FIFA's ongoing scandal continues to trickle up its executive hierarchy. According to news reports, the organization's secretary general, Jerome Valcke, has been accused of being involved in a scam that sold World Cup tickets at four times their face value.
In total, the scam brought in millions of dollars for Valcke alone. Roughly 8,300 tickets "disappeared" from a Brazilian marketing firm that had been tasked with selling them ahead of the 2014 World Cup.
The scam was made public by a Brazilian businessman named Benny Alon, who worked closely with Valcke and FIFA -- and who corresponded with Valcke before word of the scandal reached the public.

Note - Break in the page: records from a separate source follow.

Relaxed surfaces of Zr4Al2S (I-42d)

Miller indices refer to the conventional cell with roughly a = 8.1 Å, c = 8.1 Å. A slab's termination, or an adsorbate's site, needn't be the most stable one. Unless it was free, the lattice is the bulk crystal's, which may come from another functional.

A (112) slab (32 Al, 16 S and 64 Zr atoms), relaxed in r2SCAN with the first 48 atoms held:
112
Lattice="7.1044 0 0 0 22.9364 0 0 0 28.5415" pbc="T T F"
Zr 5.939 3.592 11.833
Zr 2.387 5.009 11.833
Zr 5.939 15.06 11.833
Zr 2.387 16.478 11.833
Zr 1.26 1.53 12.009
Zr 4.812 7.071 12.009
Zr 1.26 12.998 12.009
Zr 4.812 18.539 12.009
S 3.228 2.867 12.948
S 6.78 5.734 12.948
S 3.228 14.335 12.948
S 6.78 17.202 12.948
Al 5.509 9.408 13.318
Al 1.957 10.661 13.318
Al 5.509 20.876 13.318
Al 1.957 22.129 13.318
Zr 4.545 0.725 13.412
Zr 0.993 7.876 13.412
Zr 4.545 12.193 13.412
Zr 0.993 19.345 13.412
Al 6.812 2.06 14.271
Al 3.26 6.541 14.271
Al 6.812 13.528 14.271
Al 3.26 18.009 14.271
Zr 4.718 4.204 14.539
Zr 1.166 4.397 14.539
Zr 4.718 15.672 14.539
Zr 1.166 15.865 14.539
Zr 3.463 9.326 15.218
Zr 7.015 10.743 15.218
Zr 3.463 20.794 15.218
Zr 7.015 22.212 15.218
Zr 2.336 1.337 15.394
Zr 5.888 7.264 15.394
Zr 2.336 12.805 15.394
Zr 5.888 18.732 15.394
S 4.303 0 16.333
S 0.751 8.601 16.333
S 4.303 11.468 16.333
S 0.751 20.069 16.333
Al 3.033 3.674 16.703
Al 6.585 4.927 16.703
Al 3.033 15.142 16.703
Al 6.585 16.395 16.703
Zr 5.621 2.142 16.797
Zr 2.069 6.459 16.797
Zr 5.621 13.61 16.797
Zr 2.069 17.927 16.797
Zr 3.15 3.574 7.773
Zr 6.703 5.027 7.773
S 3.154 0.205 8.39
S 6.706 8.396 8.39
Zr 1.947 9.323 8.411
Zr 5.494 10.701 8.401
S 3.193 11.654 8.428
S 6.745 19.883 8.428
Zr 1.942 20.837 8.401
Zr 5.499 22.215 8.411
Al 5.699 2.594 8.716
Al 2.147 6.008 8.716
Zr 5.848 14.24 8.721
Zr 2.296 17.298 8.721
Zr 0.865 0.821 9.115
Zr 4.417 7.78 9.115
Zr 0.876 12.18 9.14
Zr 4.428 19.357 9.14
Al 0.969 3.626 9.775
Al 4.521 4.975 9.775
Al 1.041 15.08 9.834
Al 4.594 16.458 9.834
Zr 3.521 13.666 10.138
Zr 7.073 17.871 10.138
Zr 3.454 2.118 10.264
Zr 7.007 6.483 10.264
Al 5.826 0.768 10.904
Al 2.274 7.833 10.904
Zr 7.067 9.686 10.905
Zr 3.521 10.347 10.927
Al 5.791 12.217 10.871
Al 2.238 19.321 10.871
Zr 7.073 21.191 10.927
Zr 3.515 21.852 10.905
Al 0.859 12.323 17.599
Al 4.412 19.214 17.599
Al 0.809 0.812 17.692
Al 4.361 7.789 17.692
Zr 2.243 9.928 17.948
Zr 5.842 10.146 17.854
Zr 2.29 21.391 17.854
Zr 5.795 21.61 17.948
Zr 0.84 3.626 18.646
Zr 4.393 4.976 18.646
Zr 0.883 15.109 18.634
Zr 4.435 16.429 18.634
Zr 3.414 1.535 18.707
Zr 6.966 7.067 18.707
Zr 3.455 12.867 18.827
Zr 7.007 18.671 18.827
S 5.53 2.885 19.504
S 1.978 5.716 19.504
S 5.556 14.335 19.491
S 2.004 17.203 19.491
Zr 6.835 12.248 20.024
Zr 3.283 19.29 20.024
Zr 6.48 0.627 20.07
Zr 2.928 7.974 20.07
Al 0.302 9.366 20.244
Al 3.854 22.171 20.244
Al 4.595 10.395 20.259
Al 1.043 21.142 20.259
Al 2.203 11.014 20.734
Al 5.755 20.524 20.734

A (112) slab (16 Al, 8 S and 32 Zr atoms), relaxed in r2SCAN with the first 20 atoms held:
56
Lattice="7.1044 0 0 0 11.4682 0 0 0 27.6823" pbc="T T F"
Zr 5.939 3.592 11.833
Zr 2.387 5.009 11.833
Zr 1.26 1.53 12.009
Zr 4.812 7.071 12.009
S 3.228 2.867 12.948
S 6.78 5.734 12.948
Al 5.509 9.408 13.318
Al 1.957 10.661 13.318
Zr 4.545 0.725 13.412
Zr 0.993 7.876 13.412
Al 6.812 2.06 14.271
Al 3.26 6.541 14.271
Zr 4.718 4.204 14.539
Zr 1.166 4.397 14.539
Zr 3.463 9.326 15.218
Zr 7.015 10.743 15.218
Zr 2.336 1.337 15.394
Zr 5.888 7.264 15.394
S 4.303 0 16.333
S 0.751 8.601 16.333
Al 4.837 2.095 7.463
Al 1.284 6.506 7.463
Zr 2.674 4.149 7.834
Zr 6.226 4.453 7.834
Zr 1.239 9.224 8.551
Zr 4.791 10.845 8.551
Zr 0.185 1.272 8.714
Zr 3.737 7.329 8.714
S 5.663 8.673 9.613
S 2.11 11.396 9.613
Al 0.88 3.643 9.905
Al 4.432 4.959 9.905
Zr 3.462 2.144 9.977
Zr 7.014 6.458 9.977
Al 5.695 0.793 10.907
Al 2.143 7.809 10.907
Zr 0.116 9.96 11.164
Zr 3.668 10.11 11.164
Al 3.007 3.643 16.744
Al 6.559 4.958 16.744
Zr 5.639 2.138 16.813
Zr 2.087 6.463 16.813
Al 0.844 0.83 17.667
Al 4.396 7.771 17.667
Zr 2.24 9.9 17.949
Zr 5.792 10.169 17.949
Zr 0.837 3.636 18.666
Zr 4.389 4.965 18.666
Zr 3.425 1.507 18.754
Zr 6.977 7.094 18.754
S 5.528 2.875 19.498
S 1.976 5.727 19.498
Zr 6.604 0.692 20.036
Zr 3.051 7.909 20.036
Al 0.612 9.465 20.203
Al 4.164 10.604 20.203

A (001) slab (12 Al, 6 S and 24 Zr atoms), relaxed in r2SCAN with the first 17 atoms held:
42
Lattice="8.1092 0 0 0 8.1092 0 0 0 27.1795" pbc="T T F"
Zr 4.624 1.594 11.291
Zr 3.485 6.515 11.291
S 4.055 4.055 11.694
Zr 1.594 3.485 12.098
Zr 6.515 4.624 12.098
Al 7.223 2.027 12.743
Al 0.886 6.082 12.743
Zr 1.594 0.569 13.388
Zr 6.515 7.54 13.388
S 4.055 0 13.792
Zr 4.624 2.46 14.195
Zr 3.485 5.649 14.195
Al 2.027 3.169 14.84
Al 6.082 4.941 14.84
Zr 7.54 2.46 15.485
Zr 0.569 5.649 15.485
S 0 0 15.889
S 0 0 7.681
Zr 2.427 0.52 8.024
Zr 5.682 7.59 8.024
Al 4.797 2.03 8.452
Al 3.313 6.08 8.452
Zr 2.533 3.526 9.382
Zr 5.577 4.583 9.382
Zr 7.504 1.61 9.785
S 0 4.055 9.793
Zr 0.606 6.499 9.785
Al 1.958 0.894 10.686
Al 6.151 7.215 10.686
Zr 2.496 0.554 16.409
Zr 5.613 7.555 16.409
Al 4.923 2.144 16.891
Al 3.187 5.965 16.891
Zr 2.404 3.406 17.702
Zr 5.706 4.703 17.702
S 0 4.055 17.794
Zr 7.497 1.564 18.239
Zr 0.612 6.546 18.239
Al 1.889 0.851 19.228
Al 6.22 7.258 19.228
Zr 4.554 1.389 19.438
Zr 3.555 6.72 19.438

A (101) slab (8 Al, 4 S and 16 Zr atoms), relaxed in r2SCAN with the first 11 atoms held:
28
Lattice="7.1044 0 0 2.4763 6.6589 0 0 0 26.0608" pbc="T T F"
Zr 7.939 4.824 11.113
Al 5.672 6.411 11.052
Zr 5.289 1.734 11.912
Zr 1.737 1.901 12.01
S 9.256 6.433 12.602
Zr 4.119 4.805 12.73
Al 6.748 3.611 13.33
Zr 6.545 6.49 13.931
S 3.228 2.243 14.059
Zr 0.516 1.052 14.651
Zr 1.91 4.324 14.749
Al 2.068 0.557 7.743
Zr 1.88 3.358 8.282
S 7.975 5.6 8.406
Zr 5.584 4.69 8.797
Zr 4.47 1.168 8.947
Al 6.909 2.392 9.768
Zr 2.972 6.339 9.78
Al 3.529 3.47 10.388
Zr 5.177 2.898 15.57
Al 4.523 5.592 15.569
Al 7.976 6.622 16.292
Al 7.859 3.064 16.83
Zr 2.911 1.326 17.012
Zr 2.802 4.958 17.625
Zr 6.168 5.027 17.798
Zr 6.339 1.472 18.316
S 4.433 3.094 18.291

A (103) slab (32 Al, 16 S and 64 Zr atoms), relaxed in r2SCAN with the first 50 atoms held:
112
Lattice="13.4905 0 0 -4.8745 15.4686 0 0 0 25.5741" pbc="T T F"
S 8.22 2.59 11.135
S 5.783 10.325 11.135
Zr 0.165 1.724 11.228
Al 3.209 7.388 11.176
Zr -2.272 9.458 11.228
Al 0.772 15.122 11.176
Zr 8.12 5.138 11.331
Zr 5.682 12.873 11.331
Zr 1.211 5.23 11.375
Zr -1.227 12.964 11.375
Al 11.327 0.247 11.465
Al 8.889 7.981 11.465
Zr 5.705 2.395 11.555
Zr 11.15 6.093 11.6
Zr 3.268 10.129 11.555
Zr 8.713 13.827 11.6
Zr 8.572 0.122 11.702
Zr 6.135 7.856 11.702
Al 2.83 3.017 11.754
S -0.962 3.948 11.796
Al 0.393 10.752 11.754
S -3.399 11.682 11.796
Zr 3.172 0.403 12.595
Zr 0.735 8.137 12.595
Al 5.766 5.139 12.787
Al 3.329 12.873 12.787
Zr 10.607 2.745 12.979
Zr 8.169 10.48 12.979
S 0.908 0.286 13.778
Al 9.388 5.084 13.82
S -1.529 8.021 13.778
Al 6.951 12.818 13.82
Zr 3.906 7.154 13.872
Zr 1.469 14.888 13.872
Zr 0.808 2.834 13.974
Zr 7.389 2.925 14.019
Zr -1.629 10.568 13.974
Zr 4.952 10.66 14.019
Al 1.577 5.677 14.109
Al -0.86 13.412 14.109
Zr 11.884 0.091 14.199
Zr 3.838 3.789 14.243
Zr 9.447 7.825 14.199
Zr 1.401 11.523 14.243
Zr -1.177 5.552 14.346
Zr -3.614 13.286 14.346
Al 9.009 0.713 14.398
S 5.216 1.644 14.439
Al 6.571 8.448 14.398
S 2.779 9.378 14.439
Al 7.3 10.017 7.609
Zr -4.233 15.061 7.931
Zr -1.852 7.37 7.955
Al 12.846 1.945 8.438
Al 10.302 9.733 8.378
Al 5.085 2.386 8.744
S 2.063 4.891 8.705
Al 2.646 10.097 8.745
S -0.354 12.628 8.705
Zr 7.477 3.888 8.792
Zr 1.88 7.351 8.77
Zr 8.487 7.577 8.802
Zr 5.032 11.634 8.774
Zr -0.549 15.088 8.772
Zr 6.132 15.207 8.847
Al 7.674 12.902 8.868
Al 10.099 5.279 8.984
Zr 5.144 8.57 9.046
Zr 7.504 0.819 9.13
Zr 2.277 2.388 9.086
Zr -0.508 4.712 9.092
Zr -0.183 10.119 9.081
Zr -2.919 12.483 9.081
S 3.949 13.993 9.168
S 6.407 6.256 9.279
Zr 10.428 2.632 9.927
Zr 4.361 5.007 10.081
Zr 8.087 10.452 10.14
Zr 1.932 12.741 10.077
Al -0.397 7.469 10.201
Al -2.83 15.204 10.202
Al 11.924 2.852 15.377
Zr 0.822 8.157 15.434
Al 9.471 10.575 15.369
Zr 6.99 5.836 15.491
Zr 4.552 13.566 15.5
Zr 3.378 0.417 15.645
S 4.597 5.687 16.293
Zr 6.825 0.608 16.442
S 2.181 13.437 16.415
Zr 0.092 0.654 16.488
Zr 10.224 4.893 16.494
Zr 4.302 8.303 16.53
Zr -2.378 8.401 16.49
Zr 7.766 12.623 16.489
Al 2.129 2.773 16.592
Al -0.244 10.404 16.707
Zr -0.306 13.18 16.724
Zr 10.118 1.453 16.797
Zr 5.082 3.131 16.782
Al 7.911 3.281 16.823
Zr 2.134 5.579 16.774
Zr 7.675 9.169 16.808
Zr 2.644 10.882 16.799
Al 5.473 10.983 16.834
S 8.928 7.048 16.871
S 6.5 14.795 16.867
Al -3.079 13.943 17.143
Al -0.586 6.296 17.191
Zr -0.332 3.596 17.637
Zr -2.781 11.276 17.628
Al 1.706 8.264 17.967

A (213) slab (20 Al, 10 S and 40 Zr atoms), relaxed in r2SCAN with the first 24 atoms held:
70
Lattice="7.1044 0 0 -2.4763 17.5323 0 0 0 25.5908" pbc="T T F"
Zr 1.26 3.281 10.784
S -0.325 7.587 10.894
Zr 0.993 9.779 10.935
S 3.228 4.774 11.447
Zr 2.336 14.998 11.929
Al 3.26 8.634 12.036
Zr -0.09 12.941 12.154
Zr 4.545 2.762 12.316
Zr 3.463 11.55 12.428
Al 1.957 1.241 12.52
Zr 4.718 6.393 12.75
Zr 1.166 6.582 12.713
Al 5.509 0.011 12.762
Al -0.292 4.238 12.901
Zr -1.216 9.561 12.999
S 4.303 13.867 13.108
Zr -1.483 16.059 13.149
S 0.751 11.054 13.662
Zr 2.336 3.745 14.143
Al 0.783 14.914 14.25
Zr -0.09 1.688 14.368
Zr 2.069 9.042 14.53
Zr 3.463 0.298 14.642
Al -0.519 7.521 14.734
S 3.094 1.311 7.46
Zr 5.403 0.363 7.726
Zr -0.59 16.582 7.936
Zr 0.794 2.036 8.141
Al 4.246 6.595 8.07
Al 0.986 4.86 8.23
Zr -0.035 7.657 8.184
Zr 0.106 10.789 8.25
S 4.181 15.727 8.206
Al 2.412 9.073 8.329
Zr 3.853 11.546 8.446
Zr 3.531 3.606 8.725
Al -0.425 13.465 8.68
Zr 1.892 15.146 8.94
Al 5.767 2.328 9.841
Zr 4.842 8.792 9.792
Zr 5.904 5.309 10.045
Zr 2.286 6.643 9.982
Al 1.866 12.506 10.128
Zr 3.447 0.527 10.184
Zr 4.488 14.036 10.232
Zr 4.582 17.403 10.374
Al -1.517 11.296 10.551
Al -0.238 15.54 10.686
Zr 2.232 12.63 14.942
Al 2.993 6.284 14.981
Al 4.378 10.493 15.142
Zr -1.398 12.931 15.068
Zr 3.442 15.852 15.249
Zr 5.638 4.793 15.299
S 4.209 2.655 15.52
S -1.724 17.418 15.976
Zr -0.119 10.031 16.295
Al 0.757 3.652 16.619
Zr 4.42 7.873 16.636
Zr -0.44 15.37 16.677
Zr 0.826 6.619 16.893
Zr 5.844 1.519 17.039
Zr 2.405 1.498 17.076
Al 2.309 14.262 17.248
Zr 3.396 4.588 17.268
S 2.006 8.83 17.317
Zr 2.939 11.157 17.362
Al 0.394 12.561 17.353
Al 1.762 16.844 17.456
S 5.55 5.888 17.824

According to the Brazilian newspaper Estadão, Valcke pulled a bait-and-switch on Alon.
When Alon discovered the tickets were missing, he confronted Valcke in Zurich. Valcke said he would replace the tickets with even better ones.
Instead, Alon says he was given much worse tickets than the ones Valcke had swiped. In the process, a lot of numbers were tossed around, creating confusion about who was receiving how many tickets, of what kind, and when.
FIFA has placed Valcke on leave after the revelation of the scandal. Valcke is a significant figure to be implicated not only because of his prominent position in the organization, but also because he is widely seen as Sepp Blatter's right-hand man.
And while Valcke is facing this sort of career danger for the first time, he's been tied to scandals before and somehow managed to escape consequence.
He was allegedly involved in a $10 million transfer that was used as bribe money when FIFA was securing the 2010 World Cup for South Africa.
So there's been quite a bit of smoke around Valcke. Now he's finally feeling the fire.